#### About this task
Look through the data below. Show each line where the string "film" occurs.

(Saved entries)

○ ○ ○ ○ ○

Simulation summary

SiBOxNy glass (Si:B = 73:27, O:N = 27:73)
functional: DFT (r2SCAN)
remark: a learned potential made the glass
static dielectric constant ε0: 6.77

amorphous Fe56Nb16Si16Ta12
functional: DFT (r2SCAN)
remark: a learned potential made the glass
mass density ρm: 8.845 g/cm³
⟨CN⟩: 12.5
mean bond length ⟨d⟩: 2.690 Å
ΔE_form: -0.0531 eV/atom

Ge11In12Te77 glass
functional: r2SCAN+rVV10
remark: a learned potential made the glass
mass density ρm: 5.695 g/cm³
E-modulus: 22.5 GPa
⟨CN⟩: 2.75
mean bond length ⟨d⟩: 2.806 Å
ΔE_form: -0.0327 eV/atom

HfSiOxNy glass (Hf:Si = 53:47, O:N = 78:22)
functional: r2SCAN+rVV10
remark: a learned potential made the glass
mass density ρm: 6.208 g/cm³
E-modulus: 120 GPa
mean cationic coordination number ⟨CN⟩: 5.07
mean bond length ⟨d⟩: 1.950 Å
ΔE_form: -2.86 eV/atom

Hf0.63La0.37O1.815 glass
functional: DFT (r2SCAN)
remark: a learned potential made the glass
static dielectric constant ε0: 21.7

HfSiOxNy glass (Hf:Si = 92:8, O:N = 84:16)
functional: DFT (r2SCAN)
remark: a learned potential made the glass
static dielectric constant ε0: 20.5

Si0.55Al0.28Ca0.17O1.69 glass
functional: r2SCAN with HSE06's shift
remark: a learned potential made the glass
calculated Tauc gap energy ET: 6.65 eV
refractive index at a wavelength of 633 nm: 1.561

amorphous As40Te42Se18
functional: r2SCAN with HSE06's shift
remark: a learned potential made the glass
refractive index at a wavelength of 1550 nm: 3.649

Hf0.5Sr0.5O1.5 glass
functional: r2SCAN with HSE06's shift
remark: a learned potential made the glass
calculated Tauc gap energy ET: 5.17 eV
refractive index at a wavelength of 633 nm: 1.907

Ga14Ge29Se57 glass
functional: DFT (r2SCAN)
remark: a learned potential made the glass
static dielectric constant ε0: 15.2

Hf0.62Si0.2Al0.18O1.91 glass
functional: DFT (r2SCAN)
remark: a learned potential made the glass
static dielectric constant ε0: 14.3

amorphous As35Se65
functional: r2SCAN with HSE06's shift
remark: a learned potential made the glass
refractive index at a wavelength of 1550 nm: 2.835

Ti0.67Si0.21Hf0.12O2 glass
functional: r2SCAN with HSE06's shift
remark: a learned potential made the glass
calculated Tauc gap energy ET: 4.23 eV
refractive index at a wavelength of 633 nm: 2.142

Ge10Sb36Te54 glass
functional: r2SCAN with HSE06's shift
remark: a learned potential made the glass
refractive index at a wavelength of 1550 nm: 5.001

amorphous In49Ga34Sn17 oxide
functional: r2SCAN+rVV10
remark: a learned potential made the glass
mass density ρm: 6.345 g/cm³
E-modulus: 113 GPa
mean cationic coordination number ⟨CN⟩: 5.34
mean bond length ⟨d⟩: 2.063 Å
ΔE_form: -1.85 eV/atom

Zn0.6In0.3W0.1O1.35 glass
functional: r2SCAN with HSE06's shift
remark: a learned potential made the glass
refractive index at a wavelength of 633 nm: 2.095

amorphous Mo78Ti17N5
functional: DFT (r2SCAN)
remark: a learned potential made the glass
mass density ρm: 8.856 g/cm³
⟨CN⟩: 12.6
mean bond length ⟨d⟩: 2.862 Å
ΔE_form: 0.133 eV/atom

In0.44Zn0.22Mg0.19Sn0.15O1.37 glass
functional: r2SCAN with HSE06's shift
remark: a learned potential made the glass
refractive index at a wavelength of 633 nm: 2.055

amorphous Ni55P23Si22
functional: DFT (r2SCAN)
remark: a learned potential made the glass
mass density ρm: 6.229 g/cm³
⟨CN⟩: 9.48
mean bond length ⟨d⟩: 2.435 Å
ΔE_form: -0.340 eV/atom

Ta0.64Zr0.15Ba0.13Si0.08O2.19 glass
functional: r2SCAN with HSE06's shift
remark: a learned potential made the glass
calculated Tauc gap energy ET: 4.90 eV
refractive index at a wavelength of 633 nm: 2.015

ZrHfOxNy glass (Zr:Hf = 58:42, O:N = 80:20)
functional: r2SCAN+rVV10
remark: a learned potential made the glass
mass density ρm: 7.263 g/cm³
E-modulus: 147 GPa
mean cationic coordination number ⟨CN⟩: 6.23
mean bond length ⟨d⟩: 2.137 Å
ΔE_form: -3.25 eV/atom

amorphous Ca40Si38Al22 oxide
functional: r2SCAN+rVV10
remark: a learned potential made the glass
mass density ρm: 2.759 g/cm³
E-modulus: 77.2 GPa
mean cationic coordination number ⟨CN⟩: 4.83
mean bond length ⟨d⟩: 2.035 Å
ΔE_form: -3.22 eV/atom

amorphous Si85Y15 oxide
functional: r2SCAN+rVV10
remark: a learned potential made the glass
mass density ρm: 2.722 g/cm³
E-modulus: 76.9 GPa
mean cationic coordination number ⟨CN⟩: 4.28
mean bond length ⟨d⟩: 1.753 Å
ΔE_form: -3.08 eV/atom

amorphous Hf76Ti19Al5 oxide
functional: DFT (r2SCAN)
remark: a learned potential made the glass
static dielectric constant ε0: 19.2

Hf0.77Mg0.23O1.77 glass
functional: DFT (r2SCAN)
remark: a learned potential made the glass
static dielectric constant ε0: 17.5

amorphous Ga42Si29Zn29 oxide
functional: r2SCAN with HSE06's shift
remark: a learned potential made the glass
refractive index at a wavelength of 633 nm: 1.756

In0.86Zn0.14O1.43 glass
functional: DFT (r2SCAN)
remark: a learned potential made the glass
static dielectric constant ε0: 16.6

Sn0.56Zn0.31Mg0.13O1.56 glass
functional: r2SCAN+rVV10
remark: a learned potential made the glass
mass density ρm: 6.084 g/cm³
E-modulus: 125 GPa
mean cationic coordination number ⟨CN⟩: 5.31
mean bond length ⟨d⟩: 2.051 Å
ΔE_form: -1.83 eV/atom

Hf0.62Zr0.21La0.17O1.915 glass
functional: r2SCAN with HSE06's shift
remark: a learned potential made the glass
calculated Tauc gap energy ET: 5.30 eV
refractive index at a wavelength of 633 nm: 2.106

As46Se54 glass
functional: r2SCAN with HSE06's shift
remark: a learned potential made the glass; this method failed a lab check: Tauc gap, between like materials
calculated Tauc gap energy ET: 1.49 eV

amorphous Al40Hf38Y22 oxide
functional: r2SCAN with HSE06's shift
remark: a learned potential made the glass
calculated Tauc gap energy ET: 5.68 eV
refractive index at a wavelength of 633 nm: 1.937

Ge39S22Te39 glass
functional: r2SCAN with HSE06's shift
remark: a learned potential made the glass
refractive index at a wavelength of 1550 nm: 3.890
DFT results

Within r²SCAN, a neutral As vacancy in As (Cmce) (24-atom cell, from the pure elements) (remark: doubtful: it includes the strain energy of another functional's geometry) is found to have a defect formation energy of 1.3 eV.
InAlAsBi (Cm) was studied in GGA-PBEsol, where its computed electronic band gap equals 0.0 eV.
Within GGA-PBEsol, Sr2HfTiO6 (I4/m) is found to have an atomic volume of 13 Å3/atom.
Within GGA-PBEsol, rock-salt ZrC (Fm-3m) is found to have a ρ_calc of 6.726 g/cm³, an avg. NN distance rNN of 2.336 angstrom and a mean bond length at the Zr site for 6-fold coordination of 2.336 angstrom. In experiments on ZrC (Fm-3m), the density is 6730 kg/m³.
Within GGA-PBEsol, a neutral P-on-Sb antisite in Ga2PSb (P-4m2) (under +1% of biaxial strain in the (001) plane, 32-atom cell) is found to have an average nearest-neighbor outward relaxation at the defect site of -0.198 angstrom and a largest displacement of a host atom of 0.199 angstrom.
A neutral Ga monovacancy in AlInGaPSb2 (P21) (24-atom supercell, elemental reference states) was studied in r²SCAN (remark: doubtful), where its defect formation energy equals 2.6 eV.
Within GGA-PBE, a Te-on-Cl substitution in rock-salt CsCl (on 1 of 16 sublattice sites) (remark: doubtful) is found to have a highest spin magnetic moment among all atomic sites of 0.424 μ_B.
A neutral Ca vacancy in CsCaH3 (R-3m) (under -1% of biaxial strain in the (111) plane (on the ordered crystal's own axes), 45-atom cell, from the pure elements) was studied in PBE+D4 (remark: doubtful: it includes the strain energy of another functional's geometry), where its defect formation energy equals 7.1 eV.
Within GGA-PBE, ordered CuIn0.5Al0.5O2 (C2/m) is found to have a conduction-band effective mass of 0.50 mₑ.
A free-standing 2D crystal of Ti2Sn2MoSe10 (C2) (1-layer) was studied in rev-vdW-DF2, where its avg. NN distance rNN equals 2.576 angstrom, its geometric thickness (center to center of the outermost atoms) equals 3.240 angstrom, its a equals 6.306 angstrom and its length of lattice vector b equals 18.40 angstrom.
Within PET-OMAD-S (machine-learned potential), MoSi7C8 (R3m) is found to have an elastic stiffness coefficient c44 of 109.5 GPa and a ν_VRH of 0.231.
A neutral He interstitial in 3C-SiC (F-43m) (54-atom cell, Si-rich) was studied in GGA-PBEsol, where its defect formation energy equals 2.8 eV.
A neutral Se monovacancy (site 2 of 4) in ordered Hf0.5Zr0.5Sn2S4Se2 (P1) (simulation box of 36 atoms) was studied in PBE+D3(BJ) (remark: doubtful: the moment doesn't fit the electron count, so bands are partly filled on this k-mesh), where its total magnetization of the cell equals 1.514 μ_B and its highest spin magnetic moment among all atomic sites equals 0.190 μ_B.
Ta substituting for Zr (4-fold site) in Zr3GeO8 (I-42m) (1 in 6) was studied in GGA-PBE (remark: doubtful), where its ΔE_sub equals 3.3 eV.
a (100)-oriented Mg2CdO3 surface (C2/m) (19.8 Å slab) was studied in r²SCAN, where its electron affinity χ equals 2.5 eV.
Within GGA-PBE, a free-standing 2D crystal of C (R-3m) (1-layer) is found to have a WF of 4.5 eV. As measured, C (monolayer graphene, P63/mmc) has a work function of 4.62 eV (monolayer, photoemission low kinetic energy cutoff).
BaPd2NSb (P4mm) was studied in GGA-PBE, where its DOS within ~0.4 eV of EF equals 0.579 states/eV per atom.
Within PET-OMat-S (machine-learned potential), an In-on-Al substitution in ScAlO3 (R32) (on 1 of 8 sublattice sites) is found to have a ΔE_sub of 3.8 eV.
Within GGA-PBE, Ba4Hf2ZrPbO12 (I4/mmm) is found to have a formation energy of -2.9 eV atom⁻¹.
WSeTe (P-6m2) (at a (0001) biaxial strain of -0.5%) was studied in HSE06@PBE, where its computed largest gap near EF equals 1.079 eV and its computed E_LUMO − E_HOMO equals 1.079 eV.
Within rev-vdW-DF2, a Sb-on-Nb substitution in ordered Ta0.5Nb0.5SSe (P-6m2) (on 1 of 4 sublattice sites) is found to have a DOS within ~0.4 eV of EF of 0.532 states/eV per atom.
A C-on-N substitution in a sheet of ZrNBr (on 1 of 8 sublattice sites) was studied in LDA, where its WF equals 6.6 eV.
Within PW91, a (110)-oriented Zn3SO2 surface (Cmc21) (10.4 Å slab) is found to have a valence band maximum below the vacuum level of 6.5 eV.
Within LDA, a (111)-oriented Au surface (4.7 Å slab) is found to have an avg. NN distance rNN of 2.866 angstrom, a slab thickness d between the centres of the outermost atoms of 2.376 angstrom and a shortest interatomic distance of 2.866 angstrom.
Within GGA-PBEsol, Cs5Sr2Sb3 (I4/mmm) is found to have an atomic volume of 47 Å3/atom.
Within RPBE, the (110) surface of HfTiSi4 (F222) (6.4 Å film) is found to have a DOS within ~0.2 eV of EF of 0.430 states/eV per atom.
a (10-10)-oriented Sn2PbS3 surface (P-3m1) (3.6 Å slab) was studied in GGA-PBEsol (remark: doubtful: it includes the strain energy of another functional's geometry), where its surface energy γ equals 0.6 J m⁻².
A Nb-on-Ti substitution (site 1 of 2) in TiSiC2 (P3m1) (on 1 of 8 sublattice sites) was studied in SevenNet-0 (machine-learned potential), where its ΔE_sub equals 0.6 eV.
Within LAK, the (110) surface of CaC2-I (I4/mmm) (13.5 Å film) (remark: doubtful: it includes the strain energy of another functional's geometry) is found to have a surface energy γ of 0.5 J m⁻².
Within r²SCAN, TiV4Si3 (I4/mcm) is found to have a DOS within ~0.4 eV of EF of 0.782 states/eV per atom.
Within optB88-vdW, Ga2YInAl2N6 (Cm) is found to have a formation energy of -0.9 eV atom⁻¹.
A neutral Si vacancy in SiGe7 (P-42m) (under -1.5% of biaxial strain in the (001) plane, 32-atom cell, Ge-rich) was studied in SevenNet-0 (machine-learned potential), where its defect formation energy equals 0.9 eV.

○ ○ ○ ○ ○

#### Response to this task
Within RPBE, the (110) surface of HfTiSi4 (F222) (6.4 Å film) is found to have a DOS within ~0.2 eV of EF of 0.430 states/eV per atom.
Within LAK, the (110) surface of CaC2-I (I4/mmm) (13.5 Å film) (remark: doubtful: it includes the strain energy of another functional's geometry) is found to have a surface energy γ of 0.5 J m⁻².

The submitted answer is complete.